The original model is given by

\[
k_1(i,j) = \sigma_s k_{\text{cubic}}(i,j) + \sigma_o k_{\text{offset}}(i,j) + \sigma_r k_{\text{linear}}(i,j)
\]

where

\[
\begin{align}
k_{\text{cubic}}(i,j) &= \frac{|\tau_i - \tau_j| \min(\tau_i, \tau_j)^2}{2} + \frac{\min(\tau_i, \tau_j)^3}{3} \\
k_{\text{linear}}(i,j) &= \tau_i \tau_j \\
k_{\text{offset}}(i,j) &= 1 \\
\end{align}
\]

The cubic model penalizes non-zero second derivative over the length of the curve. The offset and linear model penalize zero and first derivative initial conditions.

Both of the two new models expand on the original by modelling how the observed curve differs between views. That is, the model for the curves are the same as before (they are cubic spline curves), but we additionally model **how they are perturbed between views**.

The first new model I call the "White Noise" perturbation model, which treats each view of the curve as arising from a white noise process that perturbs a "master curve", I.e. the unobserved mean curve. Its covariance is:

\[
k_{\text{white}}(i,j) = k_1(i,j) + \delta(v_i-v_j) k_{\text{w}}(i,j)
\]

where \(v_i\) is the view that captured the \(i\)th point and \(k_w\) is

\[
k_w(i,j) = \sigma_{o,w} k_{\text{offset}}(i,j) + \sigma_{r,w} k_{\text{linear}}
\]

This model adds extra covariance that is independent per-view. This treats the perterbations from the mean curve as independent.

The perturbations themselves are assumed to be purely to the curve's initial conditions, i.e. its position and direction.

This model is motivated by the assumption that perturbations arise due to camera mis-calibrations, which result in mostly translation and small rotational changes.

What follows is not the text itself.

Relaxed structures: WSiC2

Biaxial strain was applied to WSiC2 in the (001) plane. Positive strain is tensile. Indices refer to the conventional cell of the ordered crystal (Cm). The atoms and the rest of the lattice relaxed, so that the only stress is the imposed one.

WSiC2 (Cm), relaxed in r2SCAN (VASP):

The second model treats perturbations as arising from Brownian motion, i.e. each curve is independent, conditioned on the previous view's curve. The covariance function is:

\[
k_{\text{brown}}(i,j) = k_1(i,j) + \min(\tau_i, \tau_j) k_{\text{b}}(i,j)
\]

where \(k_b\) is

\[
k_b(i,j) = \sigma_{s,b} k_{\text{cubic}}(i,j) + \sigma_{o,b} k_{\text{offset}}(i,j) + \sigma_{r,b} k_{\text{linear}}
\]

This model assumes perturbations arise by motion of the plant during imaging, like moving closer to a light source, or responding to a temperature gradient in the room. "View index" is a surrogate for a time variable, since time between captures is roughly constant. The use of Brownian motion means the magnitude of perturbation increases by the square root of the distance between the views (time). \(k_b\) models the nature of the perturbation; we use the cubic-spline kernel which says that point-wise perturbations are strongly correlated and increase in magnitude the further they get from the base of the curve.

This \(k_b\) is possibly overkill; using the simpler \(k_w\) from the white-noise model might work just as well. This simpler model implies curves drift in position and direction only, and these perturbations are correlated over time.

After some consideration, I think implementing these models in the current system will will very simple. Training them will be harder; some more ground truthing will be needed.

Of the two new models, I suspect that the white noise model will be sufficient to get the gains in marginal likelihood we seek. It is a much better explanation for misaligned data-points compared to the old model models all point perturbations as independent.

The brownian motion model will give us something to compare against in evaluation.